810 new length-872 superpermutations on 6 symbols

[Robin Houston]

Hello!

I’m very slowly starting to understand something about the range of ways short superpermutations can behave. I’ve been discussing it with Vince and Jay a bit. I think I’ll be able to show a slightly improved lower bound once I’ve put it all together, but the strong bound n! + (n-1)! + (n-2)! + (n-3)! + (n-4) is out of reach at the moment – and I’m not at all sure it is really true.

Anyway, I’ve found a new class of length-872 superpermutations on 6 symbols. There are 774 of them. You can download a gzipped text file from https://github.com/superpermutators/superperm/blob/master/superpermutations/6/872-treelike-slack1.txt.gz

These superpermutations consist of two 3-cycles joined by an edge of weight 4, with the rest of the 2-cycles attached as a tree. So they visit fewer 2-cycles than the 42,288 we had before, but this is counteracted by the edge of weight 4 and so the total length is the same.

There are also 36 length-872 superpermutations that consist of three 3-cycles connected by weight-4 edges, which I’ve put at https://github.com/superpermutators/superperm/blob/master/superpermutations/6/872-treelike-slack2.txt

I found them using the same exact cover algorithm as last time.
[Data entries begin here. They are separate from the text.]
Estimated by a model fitted to DFT

surrogate r2SCAN+rVV10 predicts that P4/mbm YB4(100) on P63/mmc AlTi4N3(0001) has a work of separation of 3.07 J/m².
surrogate r2SCAN+rVV10 gives Pnma Ir3Si4(100) on P-4m2 AlInP2(001) [zincblende (100)] (remark: this method failed a lab check: work of separation) a work of separation of 2 J/m².
surrogate r2SCAN+rVV10 predicts that a film of ScVO<sub>4</sub>(101) [I4<sub>1</sub>/amd] on Bi<sub>2</sub>Al<sub>4</sub>O<sub>9</sub>(100) [Pbam] has a work of separation of 0.73 J/m².
surrogate r2SCAN+rVV10 gives Fm-3m Au(111) on P-6m2 WN(0001) a work of separation of 4.11 J/m².
surrogate r2SCAN+rVV10 predicts that a film of BaF<sub>2</sub>(110) [Fm-3m] on MgH<sub>2</sub>(100) [P4<sub>2</sub>/mnm] has a work of separation of 0.74 J/m².
surrogate r2SCAN+rVV10 gives a film of Pm(0001) [P6<sub>3</sub>/mmc] on HfB<sub>2</sub>(10-11) [P6/mmm] a work of separation of 2.99 J/m².
surrogate r2SCAN+rVV10 predicts that Pmn21 WTe2(001) on Pm-3m ThTe(110) has a work of separation of 0.86 J/m².
surrogate r2SCAN+rVV10 gives a film of MoTe<sub>2</sub>(001) [P2<sub>1</sub>/m] on NbIr<sub>3</sub>(110) [Pm-3m] a work of separation of 2.02 J/m².
surrogate r2SCAN+rVV10 predicts that a film of HfB<sub>12</sub>(111) [Fm-3m] on PdHg(110) [P4/mmm] has a work of separation of 2.69 J/m².
surrogate r2SCAN+rVV10 gives a film of Cr(110) on SnO<sub>2</sub>(110) (remark: this method failed a lab check: a work of adhesion's change between two substrates) a work of separation of 2.86 J/m².
surrogate r2SCAN+rVV10 gives a film of Zr<sub>3</sub>AlN(021) [Cmcm] on TbMg(100) [Pm-3m] a work of separation of 2.74 J/m².
surrogate r2SCAN+rVV10 gives a film of SiTe<sub>2</sub>(0001) [P-3m1] on SrGa<sub>2</sub>Te<sub>4</sub>(110) [Cccm] (remark: this method failed a lab check: work of separation) a work of separation of 0.39 J/m².
surrogate r2SCAN+rVV10 predicts that a film of TiN(001) on BaWO<sub>4</sub>(101) (remark: this method failed a lab check: a work of adhesion's change between two substrates) has a work of separation of 0.66 J/m².
surrogate r2SCAN+rVV10 gives a film of Ir(100) [Fm-3m] on Bi(0001) [R-3m] a work of separation of 2.8 J/m².
surrogate r2SCAN+rVV10 predicts that a film of Ni(111) on MgCO<sub>3</sub>(10−14) (remark: this method failed a lab check: a work of adhesion's change between two substrates) has a work of separation of 0.66 J/m².
surrogate r2SCAN+rVV10 gives a film of MoO<sub>2</sub>(10-1) [P2<sub>1</sub>/c] on Ti<sub>5</sub>Te<sub>4</sub>(100) [I4/m] a work of separation of 1.66 J/m².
Machine-learning estimates, not calculations

At the estimated r2SCAN+rVV10 level, the Sc-terminated ScB$_2$(11$\bar{2}$1)/K(110) interface (remark: this method has passed no lab check, and failed one on pairs that react) shows a work of separation (WoS) of 0.57 J m-2.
Rough figures, taken from calculations and perturbed at random.

We report the approximate HSE binding energy of the complex (neutral pair from neutral constituents, energy released on pairing) for a complex of interstitial F and an O-for-F substitution in CaF2 (calcium fluoride) (Fm-3m, no. 225) as 2.2 eV.
Q: What is the approximate r²SCAN three-dimensional diffusion barrier (upper limit) for interstitial Br (Br_i) diffusion in zircon-type hafnium orthosilicate (q=-1) (remark: In r2SCAN a form with the displaced host atom further from the guest, or the host further rearranged, lies up to 1.1 eV below the lowest compact form)? A: 0.94 eV.
This section concerns interstitial F (F_i) diffusion in rutile stannic oxide (q=-1), whose [0 0 1] migration barrier in approximate HSE is 0.1 eV.
What does approximate HSE give for the binding energy of the complex (neutral pair from neutral constituents, energy released on pairing) of a complex of a vacancy on the Ca sublattice and an O-for-F substitution in alpha-calcium fluoride (remark: the host may rearrange around O_F–v_Ca(-1); O_F–v_Ca can rearrange into a lower defect; the host may rearrange around v_Ca(0))? about 1.04 eV.
The work per unit area to rigidly separate the interface for monolayer antimonene on As(01-12), according to approximate r²SCAN+rVV10, is 0.24 J/m2.
In approximate r²SCAN, the interface segregation energy with respect to a bulk-like site in Si0.5Ge0.5 associated with Li as an interstitial at the interface of Si0.5Ge0.5 on Ge(001) (0.78×10¹⁴ per cm²) (remark: the alloy is an ordered stand-in) is about 0.1 eV.
The approximate r²SCAN+rVV10 with HSE06 band edges Schottky barrier Φ_p for ZrSiS(001)/PbS(110) (remark: this method failed a lab check: a barrier's change between two metals on one substrate) is 0.39 eV.
Approximate HSE binding energy of the complex ((P_N–Sn_Ga)^• from P_N^× + Sn_Ga^•, energy released on pairing) for P on N's site next to Sn on Ga's site in wurtzite GaN (P63mc): about -0.49 eV.
Q: What is the approximate r²SCAN mean segregation energy ΔE_seg per point defect for a Σ13(134) grain boundary in molybdenum with oxygen segregated to interstitial site 1? A: -2.32 eV.
The short answer is that the approximate r²SCAN mean segregation energy ΔE_seg per point defect for the Mo Σ7(123) GB with interstitial O at site 1 is -2.28 eV.
The predicted migration barrier in the (0 0 1) plane for S migration by the vacancy mechanism in Al2O3 (R-3c, corundum, on O's site, paired with a vacancy of O, charge 0) (remark: At the highest saddle the closed shell isn't the lowest electronic state), using approximate r²SCAN, is about 4.28 eV.
The approximate r²SCAN+rVV10 with HSE06 band edges number for the electron barrier from BiOI into GaSe of GaSe on BiOI is 1.68 eV.

Machine-learning estimates, not calculations

{"compound": "I4/mcm Hf2Ge(101) on I41/amd Sn(101)", "method": "ML-estimated r2SCAN+rVV10", "work of separation [J/m²]": 2.43}
{"compound": "cubic ScAs(100)/NiAs-type RhTe(10-11)", "method": "ML-estimated r2SCAN+rVV10", "work of separation [J/m²]": 1.57}
{"compound": "hexagonal CdS(11-20)/cubic Cs2PtCl6(110)", "method": "ML-estimated r2SCAN+rVV10", "work of separation [J/m²]": 0.18}
{"compound": "Pm-3m LaPb3(100) on P-3m1 La2O2S(0001)", "method": "ML-estimated r2SCAN+rVV10", "remark": "this method failed a lab check: work of separation", "work of separation [J/m²]": 0.87}
{"compound": "Td-WTe2(001)/tetragonal PdHg(101)", "method": "ML-estimated r2SCAN+rVV10", "work of separation [J/m²]": 0.76}
{"compound": "tetragonal Zr2Ni(101)/cubic CoSi2(110)", "method": "ML-estimated r2SCAN+rVV10", "work of separation [J/m²]": 3.96}
{"compound": "AuCu3-type TmIn3(100)/CaFe2O4-type SrY2O4(001)", "method": "ML-estimated r2SCAN+rVV10", "remark": "this method failed a lab check: work of separation", "work of separation [J/m²]": 1.22}
{"compound": "ε-ZnO2H2(010)/β-TeO3(0001)", "method": "ML-estimated r2SCAN+rVV10", "work of separation [J/m²]": 1.74}
{"compound": "cubic Cu3Au(111)/cubic HoTl(110)", "method": "ML-estimated r2SCAN+rVV10", "work of separation [J/m²]": 2.49}
{"compound": "cubic SrMg(100)/cubic YPt3(110)", "method": "ML-estimated r2SCAN+rVV10", "work of separation [J/m²]": 4.04}
{"compound": "Nb(110) on NaF(110) (rock salt structure)", "method": "ML-estimated r2SCAN+rVV10", "remark": "this method failed a lab check: a work of adhesion's change between two substrates", "work of separation [J/m²]": 0.9}
{"compound": "cubic NbO(100)/orthorhombic BaCl2(100)", "method": "ML-estimated r2SCAN+rVV10", "remark": "this method failed a lab check: work of separation", "work of separation [J/m²]": 0.63}
{"compound": "Pnma ZrPtGe(100) on I41/amd YSi2(101)", "method": "ML-estimated r2SCAN+rVV10", "work of separation [J/m²]": 3.45}
{"compound": "tetragonal Mo2B(101)/cubic Lu2Ti2O7(100)", "method": "ML-estimated r2SCAN+rVV10", "remark": "this method failed a lab check: work of separation", "work of separation [J/m²]": 1.65}
{"compound": "orthorhombic Ni2Ge(001)/orthorhombic ScAlN2(100) [wurtzite (11-20)]", "method": "ML-estimated r2SCAN+rVV10", "remark": "this method failed a lab check: work of separation", "work of separation [J/m²]": 2.16}
{"compound": "Fd-3m ScNi2(100) on Fd-3m Lu2Ti2O7(100)", "method": "ML-estimated r2SCAN+rVV10", "remark": "this method failed a lab check: work of separation", "work of separation [J/m²]": 2.75}
{"compound": "hexagonal WC(10-10)/cubic Ta3Al2C(100)", "method": "ML-estimated r2SCAN+rVV10", "work of separation [J/m²]": 4.2}
{"compound": "cubic LuRh2(110)/hexagonal Co(0001)", "method": "ML-estimated r2SCAN+rVV10", "work of separation [J/m²]": 3.55}
{"compound": "bcc Mo(110)/WC-type ZrTe(10-11)", "method": "ML-estimated r2SCAN+rVV10", "work of separation [J/m²]": 3.32}
{"compound": "cubic LiBr(100)/hexagonal LaSeF(10-10)", "method": "ML-estimated r2SCAN+rVV10", "work of separation [J/m²]": 0.38}
{"compound": "tetragonal CuAl2(101)/hexagonal V2AlC(0001)", "method": "ML-estimated r2SCAN+rVV10", "work of separation [J/m²]": 4.08}
{"compound": "Fm-3m Cu(111) on Fm-3m RbBr(100)", "method": "ML-estimated r2SCAN+rVV10", "remark": "this method failed a lab check: work of separation", "work of separation [J/m²]": 0.35}
{"compound": "Fm-3m PtSn2(110) on I41/amd ZrSiO4(100)", "method": "ML-estimated r2SCAN+rVV10", "remark": "this method failed a lab check: work of separation", "work of separation [J/m²]": 0.43}
{"compound": "hexagonal Co(10-10)/rhombohedral KDyS2(10-11)", "method": "ML-estimated r2SCAN+rVV10", "remark": "this method failed a lab check: work of separation", "work of separation [J/m²]": 1.22}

Calculated results with some random noise added

[approximate HSE06] o-hafnia (space group Pca21, #29), defect pair of an Al-on-Hf substitution and a Sc-on-Hf substitution (remark: the host may rearrange around Al_Hf–Sc_Hf(0); the host may rearrange around Al_Hf(+1); the host may rearrange around Sc_Hf(+1)): binding energy of the complex (Fermi level at the host's own trapped hole's level, energy cost of separating the pair) = 1.03 eV
[approximate HSE06] IGZO (space group P2/m, #10), defect pair of a W-on-In substitution and a Zn-site vacancy, compositionally ordered alloy (remark: the host may rearrange around v_Zn(0)): binding energy of the complex (neutral defects, energy cost of separating the pair) = 4.7 eV
[approximate r2SCAN] silicon, H_{i} migration, q = -1: E_mig for 3D diffusion = 0.32 eV
[approximate HSE06] α-quartz SiO2 (space group P3221), Al on Si's site next to Mg on Si's site (remark: Al_Si–Mg_Si(-3) may not be converged): binding energy of the complex (n-type limit, E_F = E_c, energy cost of separating the pair) = -1.93 eV
[approximate HSE06] monoclinic ZrO2 (space group P21/c), Ge on Zr's site next to Ti on Zr's site: binding energy of the complex (Ge_{Zr}^{-2} + Ti_{Zr}^{-1} → (Ge_{Zr}–Ti_{Zr})^{-3}, energy cost of separating the pair) = -0.27 eV
[approximate HSE06] 4H-SiC (space group P63mc), Al on Si's site next to interstitial C: binding energy of the complex (n-type limit, E_F = E_c, energy cost of separating the pair) = -0.68 eV
[approximate HSE06] HfZrO4 (space group Pc), La on Zr's site next to Sr on Hf's site, an ordered alloy (remark: the host may rearrange around La_Zr–Sr_Hf(+2); the host may rearrange around La_Zr–Sr_Hf(+1)): (+2/+1) charge transition level above the VBM = 0.99 eV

Machine-learning estimates, not calculations

rhombohedral Ni₃S₂(21-31) on tetragonal Ta₂Ni(101)
functional: estimated r²SCAN+rVV10
work of separation: 3.65 J/m²

tetragonal Rb₂HgO₂(110) on tetragonal BaTe₂(100)
functional: estimated r²SCAN+rVV10
work of separation: 0.39 J/m²

cubic Si(110) on tetragonal PdS(110)
functional: estimated r²SCAN+rVV10
work of separation: 1.99 J/m²

tetragonal Ba₂OTe(001) on tetragonal BaHBr(001)
functional: estimated r²SCAN+rVV10
work of separation: 0.2 J/m²

cubic Mo(100) on cubic MgAu(110)
functional: estimated r²SCAN+rVV10
work of separation: 2.83 J/m²

tetragonal TiH₂(101) on cubic Pd(100)
functional: estimated r²SCAN+rVV10
work of separation: 3.8 J/m²

cubic Na(100) on cubic K(110)
functional: estimated r²SCAN+rVV10
work of separation: 0.32 J/m²

orthorhombic PtSi(100) on cubic BeS(111)A
functional: estimated r²SCAN+rVV10
remark: this method failed a lab check: work of separation
work of separation: 1.49 J/m²

Pnma Sb2S3(100) on Pm-3m RbGeI3(100)
functional: estimated r²SCAN+rVV10
work of separation: 0.29 J/m²

cubic TaN(100) on cubic MgTe₂(100)
functional: estimated r²SCAN+rVV10
remark: this method failed a lab check: work of separation
work of separation: 0.96 J/m²

ζ-Fe2N-type W₂C(101)–Al₃Sc(111) interface
functional: estimated r²SCAN+rVV10
remark: this method has passed no lab check, and failed one on pairs that react
work of separation: 3.5 J/m²

I4/mmm ZrH2(101) on Fm-3m MgO(100)
functional: estimated r²SCAN+rVV10
remark: this method failed a lab check: work of separation
work of separation: 0.98 J/m²

K(110) on SiC(10−10) (4H structure)
functional: estimated r²SCAN+rVV10
remark: this method failed its lab check
work of separation: 1.22 J/m²

cubic CoSi(111) on cubic Ta(111)
functional: estimated r²SCAN+rVV10
work of separation: 4.65 J/m²

tetragonal Sn(110) on tetragonal InGaAs₂(100) [zincblende (110)]
functional: estimated r²SCAN+rVV10
remark: this method failed a lab check: work of separation
work of separation: 0.85 J/m²

tetragonal YSi₂(101) on orthorhombic ZnGeN₂(010)
functional: estimated r²SCAN+rVV10
remark: this method failed a lab check: work of separation
work of separation: 2.08 J/m²

hexagonal Ni₃N(0001) on cubic YRh₂(111)
functional: estimated r²SCAN+rVV10
work of separation: 3.87 J/m²

I4/m Ti5Se4(110) on Pm-3m LiTl(100)
functional: estimated r²SCAN+rVV10
work of separation: 1.1 J/m²

cubic ScAl₃(111) on hexagonal PdTe(10-10)
functional: estimated r²SCAN+rVV10
work of separation: 1.69 J/m²

I4/mmm SrGa4(103) on P4/nbm BaAl2Te4(100)
functional: estimated r²SCAN+rVV10
remark: this method failed a lab check: work of separation
work of separation: 0.45 J/m²

tetragonal Ga₂Te₅(100) on orthorhombic AgCuS(100)
functional: estimated r²SCAN+rVV10
work of separation: 0.54 J/m²

cubic BeSe(110) on rhombohedral RhF₃(01-12)
functional: estimated r²SCAN+rVV10
work of separation: 1.75 J/m²

C40-type NbSi₂(0001)–Cu(111) interface
functional: estimated r²SCAN+rVV10
remark: this method has passed no lab check, and failed one on pairs that react
work of separation: 3.32 J/m²

rock salt-type NaF(110)–V(110) interface
functional: estimated r²SCAN+rVV10
remark: this method failed a lab check: a work of adhesion's change between two substrates
work of separation: 0.81 J/m²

Code is in https://github.com/superpermutators/superperm/blob/master/bin/xc2.py (It’s configured to find the ones with two 3-cycles, but you can change that by commenting out line 277 and uncommenting line 278.)

Best wishes,

Robin

[Robin Houston]

One thing it would be interesting to look at, which I haven’t had a chance to look at yet:

Does the pattern “a complete 4-cycle, with the rest of the 2-cycles attached as a tree” generalise nicely to higher n?

If so, that will improve the Egan upper bound by one.

R

[Greg Egan]

That would be amazing!  For anyone who hasn't seen them, these structures (for n=6) are incredibly simple.  Apart from 9 2-cycles that do not intersect with each other at all, they consist of three trees:

[Justin Hoffman]

Could you or someone modify the code to also output for each edge-weight how many times it was traversed?

I would do it myself, but I'm not familiar with the algorithm nor Python, so I'm sure I would get something wrong in the reverse engineering.